What are the major causes of tape backup failures?
There are a wide variety of reasons why data backup or recovery operations fail. Backup and restore operations may fail due to people, hardware, software or media errors. There are essentially six major causes of backup and restore failures:
- Human errors
- Software errors (device busy, in use or other error conditions that may be recoverable)
- Resource contention (resources needed for backup in use such as an open application or file data, I/O channels, or tape library, drive or media)
- SAN or other connectivity problems
- Tape drive or media error
- Hardware errors (disk drives, processors, memory, I/O controllers, etc.)
The most common cause of backup and recovery problems are those caused by human errors. Examples include running multiple jobs simultaneously, failure to change tapes, forgetting to remove a cleaning tape or any one of a number of issues.

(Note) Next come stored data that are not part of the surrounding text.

formula & space group & system & theory & remark & result \\
\hline
Al4(P2S6)3 & C2 & holes & r2SCAN with spin–orbit coupling & - & thermoelectric power (TEP) at 900 K with doping of 1e+18 per cubic centimetre 776 μV/K; thermoelectric power (TEP) at 900 K with doping of 1e+19 per cubic centimetre 578 μV/K; thermoelectric power (TEP) at 900 K with doping of 1e+20 per cubic centimetre 380 μV/K; thermoelectric power (TEP) at 900 K with doping of 1e+21 per cubic centimetre 185 μV/K \\
Ag(C4H4N2)(NO2) & C2/c & electron transport & r2SCAN with spin–orbit coupling & - & thermoelectric power (TEP) at 900 K with doping of 1e+18 per cubic centimetre -724 μV/K; thermoelectric power (TEP) at 900 K with doping of 1e+19 per cubic centimetre -526 μV/K; thermoelectric power (TEP) at 900 K with doping of 1e+20 per cubic centimetre -330 μV/K; thermoelectric power (TEP) at 900 K with doping of 1e+21 per cubic centimetre -152 μV/K \\
AgSnVO5 & C2/c & electron transport & HSE06 with spin–orbit coupling & - & thermoelectric power (TEP) at 900 K with doping of 1e+18 per cubic centimetre -658 μV/K; thermoelectric power (TEP) at 900 K with doping of 1e+19 per cubic centimetre -460 μV/K; thermoelectric power (TEP) at 900 K with doping of 1e+20 per cubic centimetre -266 μV/K; thermoelectric power (TEP) at 900 K with doping of 1e+21 per cubic centimetre -96 μV/K \\
Ba2YInO5 & Cmc2_1 & holes & HSE06 with spin–orbit coupling & The holes are so heavy that they may hop rather than move in bands, which the calculation assumes & thermoelectric power (TEP) at 900 K with doping of 1e+18 per cubic centimetre 870 μV/K; thermoelectric power (TEP) at 900 K with doping of 1e+19 per cubic centimetre 672 μV/K; thermoelectric power (TEP) at 900 K with doping of 1e+20 per cubic centimetre 474 μV/K; thermoelectric power (TEP) at 900 K with doping of 1e+21 per cubic centimetre 279 μV/K \\
CsNdTe2 & R-3m & electron transport & r2SCAN with spin–orbit coupling & - & thermoelectric power (TEP) at 900 K with doping of 1e+18 per cubic centimetre -667 μV/K; thermoelectric power (TEP) at 900 K with doping of 1e+19 per cubic centimetre -471 μV/K; thermoelectric power (TEP) at 900 K with doping of 1e+20 per cubic centimetre -277 μV/K; thermoelectric power (TEP) at 900 K with doping of 1e+21 per cubic centimetre -110 μV/K \\
Ca2BiScO6 & P2_1/c & electron transport & HSE06 with spin–orbit coupling & - & thermoelectric power (TEP) at 900 K with doping of 1e+18 per cubic centimetre -676 μV/K; thermoelectric power (TEP) at 900 K with doping of 1e+19 per cubic centimetre -478 μV/K; thermoelectric power (TEP) at 900 K with doping of 1e+20 per cubic centimetre -290 μV/K; thermoelectric power (TEP) at 900 K with doping of 1e+21 per cubic centimetre -134 μV/K \\
Ba3Ir(CN)3 & P6_3/m & holes & HSE06 with spin–orbit coupling & - & thermoelectric power (TEP) at 900 K with doping of 1e+18 per cubic centimetre 610 μV/K; thermoelectric power (TEP) at 900 K with doping of 1e+19 per cubic centimetre 556 μV/K; thermoelectric power (TEP) at 900 K with doping of 1e+20 per cubic centimetre 359 μV/K; thermoelectric power (TEP) at 900 K with doping of 1e+21 per cubic centimetre 155 μV/K \\
PtGe2Te2Se2 & C2/m & electron transport & r2SCAN with spin–orbit coupling & The undoped crystal's own electrons and holes change the coefficient by 10 μV/K or more up to 10¹⁸ per cm³ at 300 K, up to 10¹⁹ at 600 K and up to 10²⁰ at 900 K, and the second set's often at heavier doping and lower temperature too. Those values hang on the gap, and on giving electrons and holes the same relaxation time. r2SCAN usually makes a gap too narrow. HSE06 gives these bands a gap of 0.40 eV & thermoelectric power (TEP) at 900 K with doping of 1e+18 per cubic centimetre -29 μV/K; thermoelectric power (TEP) at 900 K with doping of 1e+19 per cubic centimetre -62 μV/K; thermoelectric power (TEP) at 900 K with doping of 1e+20 per cubic centimetre -201 μV/K; thermoelectric power (TEP) at 900 K with doping of 1e+21 per cubic centimetre -116 μV/K \\
K3Na2LiTeO6 & Cc & holes & r2SCAN with spin–orbit coupling & The holes are so heavy that they may hop rather than move in bands, which the calculation assumes & thermoelectric power (TEP) at 900 K with doping of 1e+18 per cubic centimetre 850 μV/K; thermoelectric power (TEP) at 900 K with doping of 1e+19 per cubic centimetre 652 μV/K; thermoelectric power (TEP) at 900 K with doping of 1e+20 per cubic centimetre 453 μV/K; thermoelectric power (TEP) at 900 K with doping of 1e+21 per cubic centimetre 254 μV/K \\
sodium hexafluorotitanate & P321 & electron transport & r2SCAN with spin–orbit coupling & The electrons are so heavy that they may hop rather than move in bands, which the calculation assumes & thermoelectric power (TEP) at 900 K with doping of 1e+18 per cubic centimetre -887 μV/K; thermoelectric power (TEP) at 900 K with doping of 1e+19 per cubic centimetre -688 μV/K; thermoelectric power (TEP) at 900 K with doping of 1e+20 per cubic centimetre -490 μV/K; thermoelectric power (TEP) at 900 K with doping of 1e+21 per cubic centimetre -291 μV/K \\
antiperovskite Er3AlC & - & electron transport & HSE06 & - & thermoelectric power (TEP) at 900 K with doping of 1e+18 per cubic centimetre -26 μV/K; thermoelectric power (TEP) at 900 K with doping of 1e+19 per cubic centimetre -27 μV/K; thermoelectric power (TEP) at 900 K with doping of 1e+20 per cubic centimetre -37 μV/K; thermoelectric power (TEP) at 900 K with doping of 1e+21 per cubic centimetre -62 μV/K \\
Hg3CdSe4 & Pmn21 & holes & r2SCAN with spin–orbit coupling & The undoped crystal's own electrons and holes change the coefficient by 10 μV/K or more up to 10¹⁹ per cm³ at 300 K, up to 10²⁰ at 600 K and up to 10²⁰ at 900 K, and the second set's often at heavier doping and lower temperature too. Those values, of which some even have their sign reversed, hang on the gap, and on giving electrons and holes the same relaxation time. r2SCAN can close a real gap. HSE06 gives these bands a gap of 0.21 eV & thermoelectric power (TEP) at 900 K with doping of 1e+18 per cubic centimetre -69 μV/K; thermoelectric power (TEP) at 900 K with doping of 1e+19 per cubic centimetre -41 μV/K; thermoelectric power (TEP) at 900 K with doping of 1e+20 per cubic centimetre 175 μV/K; thermoelectric power (TEP) at 900 K with doping of 1e+21 per cubic centimetre 115 μV/K \\
C6H3CsN2O6 & P-1 & holes & HSE06 with spin–orbit coupling & The holes are so heavy that they may hop rather than move in bands, which the calculation assumes & thermoelectric power (TEP) at 900 K with doping of 1e+18 per cubic centimetre 751 μV/K; thermoelectric power (TEP) at 900 K with doping of 1e+19 per cubic centimetre 553 μV/K; thermoelectric power (TEP) at 900 K with doping of 1e+20 per cubic centimetre 354 μV/K; thermoelectric power (TEP) at 900 K with doping of 1e+21 per cubic centimetre 152 μV/K \\
antifluorite sodium sulfide & Fm-3m & holes & r2SCAN with spin–orbit coupling & - & thermoelectric power (TEP) at 900 K with doping of 1e+18 per cubic centimetre 914 μV/K; thermoelectric power (TEP) at 900 K with doping of 1e+19 per cubic centimetre 716 μV/K; thermoelectric power (TEP) at 900 K with doping of 1e+20 per cubic centimetre 518 μV/K; thermoelectric power (TEP) at 900 K with doping of 1e+21 per cubic centimetre 320 μV/K \\
Cu2SiTe2Se & Cmc2_1 & electron transport & r2SCAN with spin–orbit coupling & The undoped crystal's own electrons and holes change the coefficient by 10 μV/K or more up to 10¹⁹ per cm³ at 600 K and up to 10²⁰ at 900 K, and the second set's often at heavier doping and lower temperature too. Those values hang on the gap, and on giving electrons and holes the same relaxation time. r2SCAN usually makes a gap too narrow. HSE06 gives these bands a gap of 0.94 eV & thermoelectric power (TEP) at 900 K with doping of 1e+18 per cubic centimetre -84 μV/K; thermoelectric power (TEP) at 900 K with doping of 1e+19 per cubic centimetre -194 μV/K; thermoelectric power (TEP) at 900 K with doping of 1e+20 per cubic centimetre -270 μV/K; thermoelectric power (TEP) at 900 K with doping of 1e+21 per cubic centimetre -109 μV/K \\
ZrSnTe & P4/nmm & holes & r2SCAN with spin–orbit coupling & The undoped crystal's own electrons and holes change the coefficient by 10 μV/K or more up to 10²⁰ per cm³ at 300 K, up to 10²¹ at 600 K and up to 10²¹ at 900 K, and the second set's often at heavier doping and lower temperature too. Those values hang on the overlap, and on giving electrons and holes the same relaxation time. r2SCAN can close a real gap. HSE06 gives these bands no gap & thermoelectric power (TEP) at 900 K with doping of 1e+18 per cubic centimetre 24 μV/K; thermoelectric power (TEP) at 900 K with doping of 1e+19 per cubic centimetre 25 μV/K; thermoelectric power (TEP) at 900 K with doping of 1e+20 per cubic centimetre 29 μV/K; thermoelectric power (TEP) at 900 K with doping of 1e+21 per cubic centimetre 47 μV/K \\
KP & P212121 & electrons & r2SCAN with spin–orbit coupling & - & thermoelectric power (TEP) at 900 K with doping of 1e+18 per cubic centimetre -623 μV/K; thermoelectric power (TEP) at 900 K with doping of 1e+19 per cubic centimetre -426 μV/K; thermoelectric power (TEP) at 900 K with doping of 1e+20 per cubic centimetre -235 μV/K; thermoelectric power (TEP) at 900 K with doping of 1e+21 per cubic centimetre -85 μV/K \\
ordered Hg0.5Cd0.5Te & Cm & holes & r2SCAN with spin–orbit coupling & The undoped crystal's own electrons and holes change the coefficient by 10 μV/K or more up to 10¹⁸ per cm³ at 300 K, up to 10¹⁹ at 600 K and up to 10¹⁹ at 900 K, and the second set's often at heavier doping and lower temperature too. Those values, of which some even have their sign reversed, hang on the gap, and on giving electrons and holes the same relaxation time. r2SCAN usually makes a gap too narrow. HSE06 gives these bands a gap of 0.46 eV & thermoelectric power (TEP) at 900 K with doping of 1e+18 per cubic centimetre -69 μV/K; thermoelectric power (TEP) at 900 K with doping of 1e+19 per cubic centimetre 86 μV/K; thermoelectric power (TEP) at 900 K with doping of 1e+20 per cubic centimetre 207 μV/K; thermoelectric power (TEP) at 900 K with doping of 1e+21 per cubic centimetre 79 μV/K \\
SrAgAs & P6_3/mmc & holes & r2SCAN with spin–orbit coupling & The undoped crystal's own electrons and holes change the coefficient by 10 μV/K or more up to 10¹⁸ per cm³ at 300 K, up to 10¹⁹ at 600 K and up to 10¹⁹ at 900 K, and the second set's often at heavier doping and lower temperature too. Those values, of which some even have their sign reversed, hang on the gap, and on giving electrons and holes the same relaxation time. r2SCAN usually makes a gap too narrow. HSE06 gives these bands a gap of 0.32 eV & thermoelectric power (TEP) at 900 K with doping of 1e+18 per cubic centimetre -20 μV/K; thermoelectric power (TEP) at 900 K with doping of 1e+19 per cubic centimetre 141 μV/K; thermoelectric power (TEP) at 900 K with doping of 1e+20 per cubic centimetre 146 μV/K \\
antiperovskite Sc3AlC & - & holes & HSE06 with spin–orbit coupling & - & thermoelectric power (TEP) at 900 K with doping of 1e+18 per cubic centimetre -26 μV/K; thermoelectric power (TEP) at 900 K with doping of 1e+19 per cubic centimetre -25 μV/K; thermoelectric power (TEP) at 900 K with doping of 1e+20 per cubic centimetre -13 μV/K; thermoelectric power (TEP) at 900 K with doping of 1e+21 per cubic centimetre 80 μV/K \\
Zn2GeO4 & P4122 & electrons & HSE06 with spin–orbit coupling & - & thermoelectric power (TEP) at 900 K with doping of 1e+18 per cubic centimetre -473 μV/K; thermoelectric power (TEP) at 900 K with doping of 1e+19 per cubic centimetre -278 μV/K; thermoelectric power (TEP) at 900 K with doping of 1e+20 per cubic centimetre -111 μV/K \\
IrAsP & P2_1/c & holes & r2SCAN with spin–orbit coupling & The undoped crystal's own electrons and holes change the coefficient by 10 μV/K or more up to 10¹⁸ per cm³ at 900 K, and the second set's often at heavier doping and lower temperature too. Those values hang on the gap, and on giving electrons and holes the same relaxation time. r2SCAN usually makes a gap too narrow. HSE06 gives these bands a gap of 1.30 eV & thermoelectric power (TEP) at 900 K with doping of 1e+18 per cubic centimetre 569 μV/K; thermoelectric power (TEP) at 900 K with doping of 1e+19 per cubic centimetre 469 μV/K; thermoelectric power (TEP) at 900 K with doping of 1e+20 per cubic centimetre 283 μV/K; thermoelectric power (TEP) at 900 K with doping of 1e+21 per cubic centimetre 139 μV/K \\
Ba3Y2O6 & I4/mmm & holes & HSE06 with spin–orbit coupling & - & thermoelectric power (TEP) at 900 K with doping of 1e+18 per cubic centimetre 768 μV/K; thermoelectric power (TEP) at 900 K with doping of 1e+19 per cubic centimetre 570 μV/K; thermoelectric power (TEP) at 900 K with doping of 1e+20 per cubic centimetre 375 μV/K; thermoelectric power (TEP) at 900 K with doping of 1e+21 per cubic centimetre 200 μV/K \\
TlCuZrS3 & Cmcm & electron transport & HSE06 with spin–orbit coupling & - & thermoelectric power (TEP) at 900 K with doping of 1e+18 per cubic centimetre -732 μV/K; thermoelectric power (TEP) at 900 K with doping of 1e+19 per cubic centimetre -534 μV/K; thermoelectric power (TEP) at 900 K with doping of 1e+20 per cubic centimetre -337 μV/K; thermoelectric power (TEP) at 900 K with doping of 1e+21 per cubic centimetre -147 μV/K \\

Next on the list are software errors, typically with scripts used to run backup operations, mount media or other operations. Resource contention can occur due to unforeseen or unpredictable events, or because of a lack of planning on the part of backup operators. Connectivity problems may occur due to SAN zone changes or other issues effecting connectivity. Finally, hardware-related items are the least likely to cause problems, which include tape media, tape drives and other hardware involved.
The perception portrayed by some vendors is that tape media is one of the most common causes of backup problems. The reality is that tape drive and media issues are typically not the major cause of failures. However, tape media failures do occur and can have a significant impact; in some cases tape media errors aren't recoverable.
Applications and tape drives may be unable to recover from media errors, even though the actual data loss is a small percentage of the tape. Thus, even small dropouts may result in loss of access to a large amount of data on tape. Moving from tape- to disk-based backups can improve reliability and eliminate this data loss. However, the other more common problems remain, regardless of whether backups are going to disk or tape.
Addressing the causes of backup failures is prudent. But the issues should be addressed in the order of frequency. Because human errors are the most likely cause for problems, automating backup processes can reduce a large amount of errors. Ensuring well-proven software and scripts are used to run backup operations is the next issue to address. Configuration management can help ensure that resource contention and connectivity issues don't lead to data backup problems. Only after the primary causes of backup have been solved does it make sense to address tape media problems for backups.
This was first published in June 2008